Complete step by step solution:

To solve the above question, let the height of the tower \[AB\] be \[y\] .
We are given that the angle of elevation of the bottom of the flag staff is \[\alpha \] and the angle of elevation at the top of the flag staff is \[\beta \] .
Also, we know that the value of \[\tan x\] in a right-angle triangle is \[\tan x = \dfrac{{perpendicular}}{{base}}\] .
In the \[\vartriangle OAC\] ,
\[\tan \theta = \dfrac{{AC}}{{AO}}\]
Here \[\theta = \beta \]and \[AC = y + h\] ,
\[\tan \beta = \dfrac{{y + h}}{{AO}}\]
On Cross multiplying we get,
\[ \Rightarrow AO = \dfrac{{y + h}}{{\tan \beta }}\] .
Now we will consider the \[\vartriangle OAB\]
Here,
 \[
  \tan \alpha = \dfrac{{AB}}{{AO}} \\
   \Rightarrow \tan \alpha = \dfrac{y}{{AO}} \\
   \Rightarrow AO = \dfrac{y}{{\tan \alpha }} \\
 \]
Equate both the values of \[AO\] ,
\[\dfrac{{y + h}}{{\tan \beta }} = \dfrac{y}{{\tan \alpha }}\]
\[
   \Rightarrow y\tan \beta = y\tan \alpha + h\tan \alpha \\
   \Rightarrow y\tan \beta - y\tan \alpha = h\tan \alpha \\
   \Rightarrow y\left[ {\tan \beta - \tan \alpha } \right] = h\tan \alpha \\
 \]
In the last step we will find the value of \[y\] ,
\[ \Rightarrow y = \dfrac{{h\tan \alpha }}{{\tan \beta - \tan \alpha }}\] .
Hence, we have proved that \[ y = \dfrac{{h\tan \alpha }}{{\tan \beta - \tan \alpha }}\] .

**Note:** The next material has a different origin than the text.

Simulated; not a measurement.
{"formula": "Zr6CoAs2", "space_group": "P-62m", "property": "orbital make-up of the electronic states", "method": {"name": "r²SCAN, with Löwdin's projections of the states", "program": "our DFT code", "known_error": "In our tests on 61 crystals, our DFT code and VASP agreed within 0.05 eV on a centre and 1 point on a share nine times in ten, but another choice of orbitals often changes a share by 10 to 60% of itself, and typically moves a centre by 0.1 eV, or by 0.3 for an early metal's d and 0.7 for a metal's p."}, "notes": ["Our DFT code projects the states on free atoms' orbitals, made orthogonal by Löwdin's method, and our own script averages over energy, so counts and shares are approximate.", "A shell's centre is the mean energy of the middle 80% of its filled states, over all its element's atoms, and its marks are the means around their 10% and 90% points. Its count includes its share of the bonds, so a formally empty shell has one too.", "Energies are from the Fermi level, and states are counted down to −12 eV, or −17 for Zr 4d, As 4s and As 4p. A shell may have gaps between its marks, so its centre is a mean and needn't be a level. Weight in a distant band can pull a mark far out, and the centre too.", "Densities of states are of both spins, and are converged to about 5%, except beside narrow peaks and in dips. Those at the Fermi level are averaged over about 0.1 eV, so beside a steep edge they take in its tail.", "The rest of the states lies in shells that aren't named, such as most elements' outer s, or in no orbital, as between the atoms. Most metals' empty p shells aren't projected on, so their neighbours' counts and shares take in part of that weight.", "The remaining notes are on the crystal's structure and ground state.", "r²SCAN puts the magnetic metals Cr, Fe and Co too low in energy beside many of their compounds, so one that has been made can seem unstable, most of all where that element is among its competing phases."], "structure": {"cell": {"a": 7.508, "c": 3.568}, "sites": [["Zr", "3f", 0.4137, 0, 0], ["Zr", "3g", 0.7538, 0, 0.5], ["Co", "1a", 0, 0, 0], ["As", "2d", "1/3", "2/3", 0.5]], "relaxed_in": "r²SCAN", "starting_structure": "a calculated one from the Materials Project"}, "values": {"filled_shells": {"Zr 4d": {"electrons_per_atom": 3.1, "centre_eV": -1.77, "lower_mark_eV": -4.5, "upper_mark_eV": -0.3}, "Co 3d": {"electrons_per_atom": 7.8, "centre_eV": -2.01, "lower_mark_eV": -2.6, "upper_mark_eV": -0.7}, "As 4s": {"electrons_per_atom": 1.5, "centre_eV": -11.63, "lower_mark_eV": -12.1, "upper_mark_eV": -9.8}, "As 4p": {"electrons_per_atom": 3.8, "centre_eV": -3.8, "lower_mark_eV": -5.1, "upper_mark_eV": -1.7}}, "states_at_the_fermi_level_per_eV_per_atom": 0.78, "mean_states_per_eV_per_atom_in_ranges_from_the_fermi_level": {"−1.5 to 0 eV": 0.98, "−0.3 to 0 eV": 1.0, "0 to 0.3 eV": 0.68, "0 to 1.5 eV": 0.64}, "shares_at_the_fermi_level_percent": {"Zr 4d": 76, "Co 3d": 10, "As 4p": 2, "the rest": 12}, "states_at_the_fermi_level_per_eV_per_atom_of_its_element": {"Zr 4d": 0.88, "Co 3d": 0.7, "As 4s": 0.009, "As 4p": 0.072}}, "ground_state": {"method": "r²SCAN", "program": "our DFT code", "energy_above_hull_meV_per_atom": 11, "magnetic_order": "none"}, "notes_on_the_results": {"notes": ["Within 1.5 eV of the Fermi level the density of states, per eV and atom and averaged over about 0.1 eV, is highest (1.30) at −0.75 eV. It stays above half of that from −1.33 to +0.18 eV. Within 1.5 eV of the Fermi level it is lowest (0.47) at +0.65 eV."]}, "run_times": {"this_property": ["Our DFT code, r²SCAN single point with density of states (9 atoms, 360 k-points, 1,800-point k-mesh for the density of states): 15 s on 16 vCPUs (AMD EPYC)."]}}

Note: To find solutions to such problems, it is very essential to draw the diagrams first. The diagrams are very helpful in finding the solutions to such questions. Also, remember the value of \[\tan x\] in a right-angle triangle, which is, \[\tan x = \dfrac{{perpendicular}}{{base}}\] . This will help you to solve sums similar to this question.